I’m a little loss for words about Fifty Shades Darker, the second installment of E.L. James’ Fifty Shades of Grey trilogy to hit the big screen this Valentine’s Day weekend. I’m not speechless over how good or bad the film is. Point blank, it is bad, but it’s just so appalling rudimentary that dwelling on the movie any longer might make me fall asleep. What was at the very least tantalizing and sensual in the first film is now gone in exchange for a wealth of questionable emotional drama that is sadistic in its own way.
Picking up a couple weeks after the end of Fifty Shades of Grey, we find Ana living independently with a new job. We don’t see signs of heartbreak over her break-up with Christian, and it’s not long until he shows up back in her life. Before we know it, Ana decides to give their relationship another chance when he promises a “vanilla” relationship, leaving behind his dominant/submissive lifestyle – sort of.
I understand why Fifty Shades is popular. It’s a fantasy. We have a young, wealthy and handsome man who is intensely in love with the object of his affections. But he’s also damaged so that he just doesn’t want her, but needs her as well. The book series puts readers in the head of its protagonist Anastasia Steele, and the feelings there are immense and overwhelming which feed into that fantasy element. With that in mind, the film forces a different perspective, and being out of Ana’s head allows viewers to see the main couple’s unhealthy dynamic more clearly.

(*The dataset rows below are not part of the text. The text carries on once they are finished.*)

We ran r2SCAN+rVV10 on rescaled rev-vdW-DF2 geometries on substitutional B on one Sc site 4.8 Å below the Sc-terminated ScSi(010) surface (axes c < a < b, B relaxes off the site) (remark: the same calculation in rev-vdW-DF2 missed its lab check on pure metals; run without spin, though it may be magnetic) and found that its E_form(B_Sc) with respect to BH3(g) − 3/2 H2(g) and solid Sc is 3.31 eV.
When the gas-phase dissociative ionization e⁻ + tBuF → tBu⁺ + F + 2 e⁻ (parent molecule: tert-butyl fluoride) is calculated with B2GP-PLYP-D3(BJ)//ωB97X-D3(BJ) (remark: this method's mean absolute error is over its lab check's limit), the thermodynamic threshold (T = 0 K) is 11.58 eV.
Computed values

Compound; Symmetry; Case; Method; Remark; Energy relative to the rock-salt phase [meV/atom]
h-magnesia; -; -; DFT-PBE; doubtful: it includes the strain energy of another functional's geometry; 35.44
barium sulphide (BaS); P63/mmc; starting prototype: NiAs; DFT-PBEsol; -; 103.5
germanium(II) sulfide (GeS); P63mc; -; rev-vdW-DF2; -; 159.8
germanium monotelluride (GeTe); F-43m; -; rev-vdW-DF2; -; 292.5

First-principles data

BuSH adsorbed on Ru(0001), with a quarter layer of O in hcp hollows (2×2) (coverage 0.99 per nm², intact) was studied in vdW-DF2 (remark: not checked against measurements), where its adsorption energy, negative when adsorption is favourable equals -1.24 eV.
A W dopant on an In site in zinc-blende InP in F-43m, cubic (charge +1, 2 unpaired electrons) was studied in HSE06, where its distance between W and its 4 nearest P neighbours equals 2.38 Å and its spring constant along the W–P axis for each of the 4 nearest P atoms equals 9.4 eV/Å².
a wurtzite AlN(0001) capacitor with shorted NiAl(110) electrodes (8 cation planes thick, CsCl-type NiAl strained to fit the film, abrupt single-domain model, planes counted from the interface that the polarization points away from) was studied in r2SCAN+rVV10 (remark: not checked against measurements; the electrode is strained by up to 6.0%), where its DOS at the Fermi level in cation layer 1 equals 0.0051 per eV per cation, its DOS at the Fermi level in cation layer 2 equals 0.00053 per eV per cation, its DOS at the Fermi level in cation layer 3 equals 5.6e-05 per eV per cation, its DOS at the Fermi level in cation layer 4 equals 8.8e-06 per eV per cation, its DOS at the Fermi level in cation layer 5 equals 4.3e-05 per eV per cation and its DOS at the Fermi level in cation layer 6 equals 0.00023 per eV per cation.
Within r2SCAN+rVV10, SiMe3(NMe2) adsorbed on α-cristobalite SiO2(101) with 4.9 Si-CH3 per nm² (coverage 0.61 per nm², intact) is found to have a deformation energy of the surface of 0.02 eV, a ΔE_def of the adsorbate of 0.01 eV, an adsorbate-surface interaction energy E_int at the adsorbed geometry of -0.47 eV and a change in nonlocal dispersion energy on adsorption of -0.31 eV.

First-principles data

Calculations on LaNaO$_{2}$ (R-3m) with DFT (PBE) yield a mean electron effective mass of 0.43 electron masses.
Calculations on TiC$_{3}$O$_{8}$ (C2) with DFT (PBEsol) (remark: doubtful) yield a mean electron effective mass of 2.58 electron masses.
Calculations on InB$_{2}$N$_{3}$ (Cmcm) (P = 4 GPa) with rev-vdW-DF2 yield a mean electron effective mass of 0.49 electron masses.
Calculations on ordered In$_{0.25}$Al$_{0.75}$N (P3m1) (P = 8 GPa) with DFT-LDA yield a mean electron effective mass of 0.30 electron masses.
With DFT (PBE), we obtain for MnLiAsO$_{4}$ (I-4) (+1.6% axial strain in the [001] direction) a mean electron effective mass of 0.45 electron masses.
With DFT (PBEsol), we obtain for rutile SnO$_{2}$ (P4$_{2}$/mnm) (+3% axial strain in the [001] direction) a mean electron effective mass of 0.16 electron masses. When unstrained SnO2 (P42/mnm) is measured, the electron mass is 0.3 m_e (density-of-states).
Calculations on Cu$_{3}$NaO$_{2}$ (R-3m) with PBE+D3(BJ) yield a mean electron effective mass of 2.89 electron masses.
Calculations on berlinite (AlPO4) (P3121) (at 15 GPa) with r2SCAN meta-GGA yield a mean electron effective mass of 0.46 electron masses.
Calculations on AlBiO$_{3}$ (R3m) with GLLB-SC yield a mean electron effective mass of 0.35 electron masses.
Calculations on ordered W$_{0.25}$Mo$_{0.75}$Te$_{2}$ (Pmm2) (+2% strain along the [001] axis, no transverse cell relaxation) with rev-vdW-DF2 (remark: doubtful) yield a mean electron effective mass of 0.52 electron masses.
Calculations on HfGeO$_{4}$ (P-4m2) with PBEsol+U yield a mean electron effective mass of 0.24 electron masses.
With DFT-LDA, we obtain for BiVCdO$_{6}$ (P-1) a mean electron effective mass of 1.02 electron masses.
With BLYP, we obtain for LiNbO3 (Pm-3m) (remark: doubtful: the differences between the cells may be largely numerical noise or rounding) a mean electron effective mass of 0.40 electron masses.
With DFT (PBE), we obtain for AlScBi$_{2}$O$_{6}$ (P4/mmm) a mean electron effective mass of 0.17 electron masses.
Calculations on AlScLa$_{2}$O$_{6}$ (P4/mmm) with LAK yield a mean electron effective mass of 0.58 electron masses.
With DFT (PBE), we obtain for HgNaAsS$_{3}$ (Cc) a mean electron effective mass of 0.61 electron masses.
Calculations on elpasolite-type AlNaRb$_{2}$F$_{6}$ with mBJ yield a mean electron effective mass of 0.57 electron masses.
With r2SCAN meta-GGA, we obtain for ordered AlP$_{0.25}$As$_{0.75}$ (Cm) (with the lattice vectors of Ga$_{4}$PAs$_{3}$) (remark: doubtful) a mean electron effective mass of 0.32 electron masses.
With DFT (PBE), we obtain for Ba4PbZr5O15 (Cmmm) a mean electron effective mass of 0.55 electron masses.
With DFT (PBEsol), we obtain for rhombohedral GaLaO$_{3}$ a mean electron effective mass of 0.50 electron masses.
Calculations on kalsilite (AlKSiO$_{4}$) (P6$_{3}$) ((11-20) biaxial strain, ε = -2%) with optB88-vdW yield a mean electron effective mass of 0.49 electron masses.
Calculations on CuScO$_{2}$ (P3m1) with DFT (PBE) yield a mean electron effective mass of 0.48 electron masses.
With r2SCAN meta-GGA, we obtain for CaF$_{2}$ (Pnnm) a mean electron effective mass of 0.60 electron masses.
With DFT (PBE), we obtain for VGdO$_{4}$ (I4$_{1}$/amd) ((110) biaxial strain, ε = -1%) a mean electron effective mass of 1.09 electron masses.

I won’t insult the fans of the novel by saying that they all want a real life Christian Grey, only that they enjoy the thought of him. I know many friends who enjoy these movies but are smart enough to know that Ana and Christian’s relationship isn’t one to emulate. But even as a fantasy, Fifty Shades Darker is a boring one. The little intrigue Sam Taylor-Johnson was able to imbue in the first film has disappeared. Director James Foley adds zero visual flair, and he never finds the right balance between the story’s numerous subplots, so it all plays by the books and not once are we concerned that any of these new nefarious characters would get in Ana and Christian’s way. The sex scenes play it safe; cinema has given us much more sensual scenes with clothes on than the ones in Fifty Shades Darker. And finally, did we need two (or was it three?) marriage proposal scenes?

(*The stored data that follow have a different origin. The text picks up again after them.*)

[HSE06 hybrid DFT] Rb2ZrF6 (space group P-3m1): calculated smallest direct band-gap energy Eg,dir = 9.12 eV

* NaMnGe in P4/nmm: r2SCAN computed electronic band gap 0.00 eV
* Cs3PO3S in P2_1/m: G0W0 from r²SCAN, before the exciton computed G0W0 band gap without excitonic effects 5.49 eV
* VSiP in P4/nmm: r2SCAN average volume per atom 13.2 Å³/atom
* Cs2KCrF5 in I4/mmm: r²SCAN+U+rVV10 total magnetic moment per atom 0.00 μB per atom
DFT results

As measured, unstrained SrTe (Fm-3m) has a smallest direct gap of 3.6 eV (optical spectroscopy). According to HSE06@PBE, B1 strontium monotelluride ((001) plane strained biaxially by -1.6%) has a computed energy gap of 2.30 eV.
According to PBEsol, tetragonal Cd5S2Se2Te [I-4m2] has a computed energy gap of 0.42 eV.
According to PBEsol, orthorhombic hafnium germanate [Cmmm] has a computed energy gap of 1.45 eV.
In the lab, MoSSe (P3m1) shows a band gap of 1.96 eV (film, 1 layer, 13 K, scanning tunnelling spectroscopy). According to LDA, hexagonal MoSSe [P63mc] has a computed energy gap of 0.61 eV.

DFT results

| crystal | symmetry | system | measured | theory | remark | atomic volume [Å3/atom] |
|---|---|---|---|---|---|---|
| LiNbSe3 | R3c | - | - | GGA-PBE | - | 22.5 |
| barium strontium iridium oxide Ba2SrIrO6 | Fm-3m | -1% uniaxial strain along [001] | unstrained Ba2SrIrO6 (R-3m): volume 15.63 Å³/atom (298 K, diffraction) | GGA-PBEsol | not the ground state | 15.4 |
| Ru-Ir-Co compound RuIr2Co | C2/m | +0.8% biaxial strain in the (001) plane | - | GGA-PBE | - | 13.6 |
| barium diazenide | C2/c | -2.4% uniaxial strain along [100] | unstrained BaN2 (C2/c): volume 18.37 Å³/atom (295 K, diffraction) | r²SCAN | - | 18.3 |
| Ge2Bi2Te5 | Cm | -2% biaxial strain in the (010) plane | - | GGA-PBEsol | - | 30.1 |
| half-Heusler BiMgLi | - | - | - | vdW-DF-cx | - | 26.5 |
| ordered Ge0.25Si0.75O2 | P3 | - | - | rigid-ion Morse (force field) | - | 17.6 |
| Zr6Co7Al16 | Fm-3m | +1% uniaxial strain along [001] | - | GGA-PBEsol | - | 14.7 |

BLYP gives the (100) surface plane of Sr2Ni3 [Immm, no. 71] (8.4 Å slab) a work function of 1.36 eV.
rVV10 gives the (100) surface plane of BaCa3Pd [I4mm, no. 107] (11.4 Å slab) a work function of 2.80 eV.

What is more funny than The Chronicles of Riddick poster in Christian’s bedroom is that Fifty Shades Darker is in no way darker tonally or literally than the first film. Using Christian’s traumatic childhood as a reason for his behavior today never lands on the audience (since we’re quickly whisked away into another pointless subplot). In a somewhat positive light, Jamie Dornan definitely feels more comfortable as Grey, offering a less stilted and lighter performance than the first time around – even if it doesn’t quite fit the character. If you’ve seen Dornan in The Fall, like me, you’d find it perplexing that he can’t channel the quiet, menacing charm that a character like Christian Grey would exude.

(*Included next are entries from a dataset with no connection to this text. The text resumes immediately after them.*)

Calculated properties

When a surface Ti atom (bonded to 5 N, and to O of the adsorbate; 0.2 Å above the adsorbate-free surface's top heavy atom) beside intact adsorbed butanal on bare (100) face of TiN (adsorbate coverage of 0.86 per nm²) is calculated with r2SCAN+rVV10, the distance from Ti to its nearest bonded N neighbour is 2.13 angstrom, the d_max(Ti–N) is 2.30 angstrom and the length of the Ti-O bond to the adsorbed species is 1.83 angstrom. We ran r2SCAN+rVV10 on a Ti atom (bonded to 4 N, and to O of the surface) of intact adsorbed Ti(NMe2)4 on clean amorphous InGaZnO4 surface (adsorbate coverage of 0.86 per nm²) (remark: one small patch, and a learned potential made the glass; at best metastable, as a reacted form is lower) and found that its distance from Ti to its nearest bonded N neighbour is 1.89 angstrom, its d_max(Ti–N) is 2.20 angstrom, its d(Ti–O_surf) is 2.00 angstrom and its Δz above the uppermost heavy atom of the adsorbate-free surface is 1.0 angstrom. We ran r2SCAN+rVV10 on a Ti atom (in C4H14N3Ti; bonded to 3 N, and to N of the surface) of the adsorbed product of the step N-Ti(NMe2)3* + NH3 → N-Ti(NH2)(NMe2)2* + HNMe2 (earlier: Ti(NMe2)4 binds at N-H and loses NMe2 as HNMe2) on Si3N4(0001) (β phase, NH2: 6.0 nm⁻², NH: 6.0 nm⁻²) (adsorbate coverage of 0.67 per nm²) (remark: the product may have lower forms) and found that its distance from Ti to its nearest bonded N neighbour is 1.89 angstrom, its d_max(Ti–N) is 1.92 angstrom, its d(Ti–N_surf) is 1.93 angstrom and its Δz above the uppermost heavy atom of the adsorbate-free surface is 1.9 angstrom. When a Ti atom (bonded to 4 N) of gaseous tetrakis(diethylamido)titanium (Ti(NEt2)4) (isolated molecular species) is calculated with r2SCAN+rVV10, the distance from Ti to its nearest bonded N neighbour is 1.91 angstrom and the d_max(Ti–N) is 1.92 angstrom.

{"compound": "tetragonal Zn3As2 (zinc arsenide)", "space_group": "P42/nmc", "method": "HSE06 hybrid DFT", "calculated minimum direct band gap [eV]": 0.70, "crystal density [g/cc]": 5.58, "E_compound − E_competing phases [meV atom⁻¹]": 16, "measured": "Zn3As2 (I41/acd): band gap = 1.0 eV; Zn3As2 (phase not stated): density = 5.53 g/cm³ (300 K)"}
{"compound": "NaFeVO4", "space_group": "Pc", "method": "r2SCAN+U", "calculated minimum direct band gap [eV]": 1.38}
{"compound": "tetragonal Ca2RuH4", "space_group": "P42/mnm", "method": "r2SCANh", "calculated minimum direct band gap [eV]": 1.84, "crystal density [g/cc]": 3.50, "E_compound − E_competing phases [meV atom⁻¹]": 48}
{"compound": "triclinic LiFe3O5", "space_group": "P1", "method": "HSE06 hybrid DFT", "calculated minimum direct band gap [eV]": 4.00}
{"compound": "rock-salt magnesium selenide", "space_group": "Fm-3m", "method": "r2SCANh", "calculated minimum direct band gap [eV]": 3.99, "crystal density [g/cc]": 4.20, "measured": "density = 4.27 g/cm³ (halite type); MgSe (zinc blende, F-43m): band gap = 4.05 eV (300 K)"}
{"compound": "rhombohedral LuAsO3", "space_group": "R3c", "method": "HSE06 hybrid DFT", "calculated minimum direct band gap [eV]": 3.64, "crystal density [g/cc]": 7.37}
{"compound": "monoclinic LiLaSiO4 (lithium lanthanum orthosilicate)", "space_group": "Cc", "method": "HSE06 hybrid DFT", "calculated minimum direct band gap [eV]": 7.09}
{"compound": "rhombohedral NaBiF6 (sodium hexafluorobismuthate)", "space_group": "R-3", "method": "HSE06 hybrid DFT", "calculated minimum direct band gap [eV]": 5.33}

crystal & space group & case & theory & remark & result \\
\hline
In2Ga4As3Sb3 & P3m1 & - & DFT-PBEsol & - & volume 27.4 Å3/atom \\
AlW2Mo5 & I4/mmm & - & DFT-r2SCAN & - & calculated density 11.66 g/cm³; avg. NN distance rNN 2.699 Å; a-axis lattice constant 4.454 Å; unit cell dimension c 12.56 Å; average distance from the Al site to its 8 nearest neighbors 2.745 Å \\
CuAuCdSnTe4 & I-4 & - & DFT-PBEsol & without LO-TO splitting & maximum zone-center phonon frequency (no LO-TO splitting) 178 cm-1 \\
CaCu4In & F-43m & - & DFT-r2SCAN & - & average DOS within approximately ±0.2 eV of the Fermi level 0.453 states/eV per atom \\
rock-salt YN & Fm-3m & +1% biaxial strain in the (001) plane & DFT-r2SCAN & - & lowest Γ-point phonon frequency excluding acoustic modes (imaginary reported as negative) 163.5 cm-1 \\
Na2Pt2P2S7O & Cm & - & WC & - & formation energy per atom -0.76 eV/atom \\
W4Mo & Fmmm & +0.8% uniaxial strain along [010] & PET-OMAD-S (machine-learned potential) & - & volume 15.7 Å3/atom \\
Ta2Pb & I4/mmm & - & DFT-PBEsol & without LO-TO splitting & maximum zone-center phonon frequency (no LO-TO splitting) 162 cm-1 \\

Dakota Johnson is the true highlight of this series. She clearly has inherited her mother’s screen presence, a distinctly feminine allure that reels the audience in no matter what. In fact, the movie borrows a scene from Melanie Griffith’s Working Girl, when Ana lands a promotion at work after her boss is fired for sexually harassing her. The fact that they took the scene in which Griffith’s character – after facing a deluge of sexism and classism – lands the job she deserves whereas Ana lands a promotion by accident at a company that her boyfriend owns is a tad insulting.
At the very end, after the credits, a quick sneak peek of Fifty Shades Freed is teased. It doesn’t look any different than the movie I had just watched, and it makes me mad and annoyed that women entertainment is diminishing more and more in Hollywood. The Fifty Shades and Twilight series don’t make great cases for women’s entertainment quality-wise, but they do prove that there is a very strong market out there, one desperate for breath-taking romance, fascinating leads, and an engaging cinematic experience. Come on, let’s get a good one in here for the girls.
Fifty Shades Darker is now playing in theaters.